One of the most respected and well-known recording engineers of our time, Steve Albini—who manned the decks for such canonical albums as Nirvana's In Utero and Pixies' Surfer Rosa—insists he doesn't have a signature sound. On the phone after midnight from his Chicago-based Electrical Audio studios, the sharply idiosyncratic Albini is off and running after me for suggesting so. He is like a disgruntled scholar, fed up with the cultural misinterpretations of his work. As he sees it, these things are clear.
"The root of that notion is that I somehow have a template that I force bands into, and it bothers me that that's a perception." Albini explains.
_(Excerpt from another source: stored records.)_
Relaxed structures from a DFT study of a neutral P atom on As's site in clean GaAs(001)-c(4×4)β

They can include metastable forms and reference structures, such as a clean host or a free molecule. Learned potentials proposed many of the starting structures, and made any amorphous part.

A slab (As61Ga48H12P), relaxed in r2SCAN+rVV10 with the first 28 atoms held:
122
Lattice="11.2954 0 0 0 11.2954 0 0 0 32.5" pbc="T T F"
H 3.413 0.589 6
H 9.061 0.589 6
H 5.058 2.235 6
H 10.706 2.235 6
H 0.589 3.413 6
H 6.237 3.413 6
H 3.413 6.237 6
H 9.061 6.237 6
H 5.058 7.882 6
H 10.706 7.882 6
H 0.589 9.061 6
H 6.237 9.061 6
As 4.236 1.412 6.994
As 9.883 1.412 6.994
As 1.412 4.236 6.994
As 7.06 4.236 6.994
As 4.236 7.06 6.994
As 9.883 7.06 6.994
As 1.412 9.883 6.994
As 7.06 9.883 6.994
Ga 0 0 8.406
Ga 5.648 0 8.406
Ga 2.824 2.824 8.406
Ga 8.472 2.824 8.406
Ga 0 5.648 8.406
Ga 5.648 5.648 8.406
Ga 2.824 8.472 8.406
Ga 8.472 8.472 8.406
As 1.423 1.373 9.815
As 7.07 1.373 9.821
As 4.197 4.246 9.821
As 9.845 4.246 9.814
As 1.423 7.021 9.82
As 7.071 7.021 9.813
As 4.197 9.895 9.814
As 9.845 9.894 9.821
Ga 5.609 2.785 11.204
Ga 11.257 2.786 11.193
Ga 5.61 8.434 11.189
Ga 11.259 8.433 11.203
Ga 2.748 5.573 11.269
Ga 8.397 5.573 11.256
Ga 2.75 11.221 11.259
Ga 8.397 11.222 11.27
As 4.187 1.361 12.622
As 9.842 1.373 12.622
As 4.196 7.02 12.617
As 9.833 7.009 12.618
As 1.338 4.166 12.665
As 6.998 4.176 12.663
As 1.352 9.82 12.665
As 6.988 9.81 12.662
Ga 2.77 2.755 14.052
Ga 8.432 2.774 14.055
Ga 5.592 5.612 14.051
Ga 11.221 5.596 14.055
Ga 2.792 8.416 14.055
Ga 8.42 8.401 14.052
Ga 5.58 11.238 14.055
Ga 11.243 11.257 14.052
As 7.009 1.355 15.441
As 4.179 4.187 15.439
As 1.362 7.003 15.44
As 9.826 9.832 15.439
As 1.362 1.355 15.484
As 9.823 4.188 15.494
As 7.009 7.003 15.486
As 4.183 9.831 15.494
Ga 5.586 2.765 16.838
Ga 2.758 5.583 16.846
Ga 11.252 8.427 16.838
Ga 8.424 11.246 16.847
Ga 11.242 2.769 16.905
Ga 8.404 5.593 16.92
Ga 5.606 8.417 16.911
Ga 2.769 11.242 16.913
As 9.821 1.327 18.294
As 4.192 1.39 18.294
As 6.976 4.134 18.291
As 1.389 4.18 18.292
As 4.148 6.98 18.276
As 9.864 7.032 18.276
As 1.324 9.828 18.292
As 7.031 9.873 18.292
Ga 5.633 0.009 19.706
Ga 8.377 2.706 19.706
Ga 2.771 2.767 19.747
Ga 5.506 5.508 19.675
Ga 11.264 5.597 19.677
Ga 2.747 8.413 19.677
Ga 8.504 8.502 19.675
Ga 11.239 11.243 19.747
As 7.005 7.005 20.863
As 9.886 4.102 21.016
As 4.123 9.909 21.016
As 1.357 1.357 21.141
P 7.005 1.357 21.121
As 1.358 7.004 21.147
As 4.157 4.136 21.253
As 9.853 9.875 21.253
Ga 8.421 5.594 22.186
Ga 5.588 8.416 22.184
Ga 8.472 0.182 22.582
Ga 5.537 2.532 22.581
Ga 11.239 2.762 22.582
Ga 2.571 5.479 22.645
Ga 0.144 8.53 22.644
Ga 2.77 11.248 22.582
As 7.071 4.298 23.714
As 9.707 6.945 23.726
As 4.303 7.065 23.725
As 6.938 9.711 23.714
As 4.128 1.271 24.147
As 9.882 1.443 24.147
As 1.26 4.081 24.18
As 1.454 9.927 24.18
As 8.792 3.383 25.242
As 6.1 6.095 25.16
As 7.91 7.917 25.162
As 3.384 8.797 25.25
As 5.218 10.627 25.242
As 10.626 5.213 25.251

A slab (As61Ga48H12P), relaxed in r2SCAN+rVV10 with the first 28 atoms held:
122
Lattice="11.2954 0 0 0 11.2954 0 0 0 32.5" pbc="T T F"
H 3.413 0.589 6
H 9.061 0.589 6
H 5.058 2.235 6
H 10.706 2.235 6
H 0.589 3.413 6
H 6.237 3.413 6
H 3.413 6.237 6
H 9.061 6.237 6
H 5.058 7.882 6
H 10.706 7.882 6
H 0.589 9.061 6
H 6.237 9.061 6
As 4.236 1.412 6.994
As 9.883 1.412 6.994
As 1.412 4.236 6.994
As 7.06 4.236 6.994
As 4.236 7.06 6.994
As 9.883 7.06 6.994
As 1.412 9.883 6.994
As 7.06 9.883 6.994
Ga 0 0 8.406
Ga 5.648 0 8.406
Ga 2.824 2.824 8.406
Ga 8.472 2.824 8.406
Ga 0 5.648 8.406
Ga 5.648 5.648 8.406
Ga 2.824 8.472 8.406
Ga 8.472 8.472 8.406
As 1.422 1.374 9.817
As 7.07 1.373 9.819
As 4.197 4.246 9.821
As 9.845 4.247 9.814
As 1.423 7.021 9.819
As 7.07 7.021 9.814
As 4.197 9.895 9.814
As 9.845 9.895 9.821
Ga 5.61 2.784 11.202
Ga 11.256 2.788 11.195
Ga 5.609 8.434 11.191
Ga 11.259 8.433 11.202
Ga 2.748 5.574 11.268
Ga 8.397 5.573 11.257
Ga 2.751 11.22 11.261
Ga 8.397 11.223 11.268
As 4.191 1.36 12.622
As 9.839 1.374 12.622
As 4.194 7.019 12.617
As 9.835 7.01 12.618
As 1.338 4.169 12.666
As 6.998 4.173 12.661
As 1.353 9.817 12.666
As 6.988 9.813 12.661
Ga 2.772 2.756 14.048
Ga 5.591 5.608 14.047
Ga 8.422 8.405 14.048
Ga 11.24 11.257 14.048
Ga 8.429 2.773 14.059
Ga 11.223 5.6 14.059
Ga 2.79 8.412 14.059
Ga 5.583 11.239 14.059
As 4.178 4.185 15.439
As 9.827 9.834 15.44
As 1.362 1.355 15.474
As 7.009 1.355 15.453
As 9.823 4.189 15.493
As 1.362 7.003 15.453
As 7.01 7.003 15.473
As 4.183 9.829 15.493
Ga 5.58 2.766 16.846
Ga 11.251 8.437 16.847
Ga 11.248 2.769 16.896
Ga 2.76 5.574 16.855
Ga 8.404 5.601 16.91
Ga 5.607 8.409 16.902
Ga 2.763 11.242 16.905
Ga 8.431 11.246 16.855
As 9.844 1.327 18.295
As 4.169 1.391 18.295
As 6.977 4.147 18.282
As 1.389 4.167 18.302
As 4.15 6.979 18.275
As 9.863 7.034 18.275
As 1.324 9.841 18.302
As 7.031 9.861 18.282
Ga 8.413 2.742 19.673
Ga 5.505 5.507 19.678
Ga 11.267 5.599 19.674
Ga 2.744 8.411 19.673
Ga 8.506 8.503 19.678
Ga 5.597 11.269 19.673
Ga 2.734 2.731 19.781
Ga 11.276 11.279 19.781
As 7.006 7.005 20.871
As 9.906 4.105 21.02
As 4.104 9.907 21.02
P 1.358 1.357 21.129
As 7.006 1.357 21.138
As 1.358 7.005 21.139
As 4.136 4.136 21.248
As 9.874 9.875 21.249
Ga 8.423 5.585 22.19
Ga 5.587 8.426 22.189
Ga 11.288 2.723 22.537
Ga 2.721 11.287 22.538
Ga 8.52 0.142 22.634
Ga 5.49 2.573 22.633
Ga 2.573 5.489 22.635
Ga 0.142 8.52 22.634
As 7.07 4.301 23.729
As 9.709 6.94 23.727
As 4.302 7.07 23.726
As 6.94 9.709 23.729
As 4.067 1.279 24.15
As 9.943 1.437 24.151
As 1.278 4.067 24.152
As 1.437 9.942 24.151
As 8.821 3.365 25.231
As 10.648 5.193 25.231
As 6.1 6.102 25.173
As 7.911 7.91 25.174
As 3.364 8.817 25.23
As 5.19 10.646 25.231

A slab (As61Ga48H12P), relaxed in r2SCAN+rVV10 with the first 28 atoms held:
122
Lattice="11.2954 0 0 0 11.2954 0 0 0 32.5" pbc="T T F"
H 3.413 0.589 6
H 9.061 0.589 6
H 5.058 2.235 6
H 10.706 2.235 6
H 0.589 3.413 6
H 6.237 3.413 6
H 3.413 6.237 6
H 9.061 6.237 6
H 5.058 7.882 6
H 10.706 7.882 6
H 0.589 9.061 6
H 6.237 9.061 6
As 4.236 1.412 6.994
As 9.883 1.412 6.994
As 1.412 4.236 6.994
As 7.06 4.236 6.994
As 4.236 7.06 6.994
As 9.883 7.06 6.994
As 1.412 9.883 6.994
As 7.06 9.883 6.994
Ga 0 0 8.406
Ga 5.648 0 8.406
Ga 2.824 2.824 8.406
Ga 8.472 2.824 8.406
Ga 0 5.648 8.406
Ga 5.648 5.648 8.406
Ga 2.824 8.472 8.406
Ga 8.472 8.472 8.406
As 1.423 1.374 9.815
As 7.071 1.372 9.82
As 4.195 4.246 9.822
As 9.846 4.246 9.814
As 1.422 7.02 9.819
As 7.07 7.023 9.814
As 4.197 9.895 9.814
As 9.845 9.894 9.821
Ga 5.611 2.785 11.201
Ga 11.26 2.787 11.195
Ga 5.61 8.437 11.192
Ga 11.258 8.432 11.201
Ga 2.745 5.573 11.27
Ga 8.396 5.573 11.254
Ga 2.75 11.221 11.258
Ga 8.396 11.22 11.271
As 4.19 1.361 12.619
As 9.84 1.373 12.619
As 4.195 7.02 12.615
As 9.833 7.008 12.616
As 1.339 4.167 12.673
As 6.998 4.174 12.66
As 1.352 9.819 12.662
As 6.987 9.812 12.67
Ga 5.59 5.609 14.046
Ga 11.24 11.256 14.045
Ga 2.781 2.756 14.054
Ga 8.433 2.773 14.054
Ga 11.214 5.597 14.061
Ga 2.791 8.416 14.053
Ga 8.421 8.396 14.053
Ga 5.58 11.247 14.062
As 4.192 4.186 15.447
As 1.361 7.003 15.438
As 9.826 9.832 15.436
As 1.362 1.355 15.47
As 7.009 1.368 15.45
As 9.812 4.188 15.501
As 7.009 6.99 15.482
As 4.182 9.83 15.491
Ga 2.76 5.582 16.841
Ga 11.246 8.423 16.833
Ga 8.423 11.247 16.841
Ga 5.624 2.801 16.87
Ga 11.247 2.767 16.891
Ga 8.367 5.564 16.94
Ga 5.607 8.407 16.898
Ga 2.766 11.248 16.899
As 9.819 1.338 18.278
As 4.192 1.402 18.276
P 6.976 4.148 18.271
As 1.389 4.178 18.285
As 4.16 6.968 18.27
As 9.851 7.021 18.266
As 1.323 9.829 18.283
As 7.031 9.86 18.276
Ga 8.372 2.78 19.625
Ga 5.548 5.475 19.631
Ga 2.773 2.767 19.742
Ga 11.265 5.602 19.667
Ga 2.747 8.404 19.666
Ga 8.505 8.499 19.672
Ga 11.234 11.247 19.74
Ga 5.597 11.271 19.667
As 7.006 6.993 20.848
As 9.88 4.113 20.995
As 4.111 9.897 21.012
As 1.358 1.356 21.132
As 7.005 1.372 21.115
As 1.358 7.005 21.131
As 4.163 4.146 21.233
As 9.865 9.865 21.248
Ga 8.418 5.592 22.183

His protest is more than a judicious protection of the studio's business, but a genuine response to feeling pigeonholed. Albini went on to note his work on everything from country to free jazz, noise and beyond.
"I can't imagine anyone coming into a record store and saying, 'Give me any record you have as long as Steve Albini worked on it,'" he says. Rick Rubin or Phil Spector, Albini is not. Instead, the long-time Chicagoan strives to take on all prospective clients regardless of stature or style, and often finds himself working six days a week. (In part to spend more time with a girlfriend who he will marry in September, Albini says he recently gave up working on Tuesdays.)
Despite his grumblings, however appropriate they may be, it's impossible to fully divorce Albini from "the sound." As described by Ben Ratliff of the New York Times, Albini's "aesthetics dictate big drums, big guitars, and small vocals." It exhibits a diamond-cutter clarity, the thud of heavy cinder blocks, and very little gloss. Even when the music itself is dirty and gnarled, the recording emerges from a place of almost impeccable cleanliness with incredible punch.
Few bands embody this aesthetic more than Albini's own, currently Shellac, which has been together since 1992. The heavy minor-chord abrasions and angular rhythms are pounded out, as Albini sing-rants from a place Pitchfork's Matt LeMay dubbed "pissed-off geek." And while the band began with in-jokes as their predominant lyrical material, they have expanded slightly inside the oft-violent framework. ("Prayer to God" from 2000's 1000 Hurts is one of the most profound, cathartic, shout-along responses to jealousy and heartbreak ever laid to tape.)
While there's not a new Shellac album on the radar, this short tour will feature some new material. And though their tours are sort of a vacation from work, Albini insists Shellac is more than a way to blow off steam. "It's not a livelihood for any of us, but it's very important to us," he explains. "It's as important to me as a wife and family would be."
As much for his engineering as his music, a devout community has formed around Albini, which allows Shellac to perform and record at vast intervals and still maintain an audience. And although he is often regarded as prickly and contrarian, Albini does indeed take pride in sharing his studio knowledge (on his website message boards Albini has racked up over 4,500 posts) and fighting the good fight (whether writing a scathing critique of the music industry, or combating unfair ticket-pricing practices).
"I'm proud of the fact that Electrical is a useful resource to the rest of the external recording community as well," says Albini. "It's not just my private little domain. I'm not like Dr. Evil up here at my control panel petting my cat. Although I am, occasionally, at a control panel petting a cat."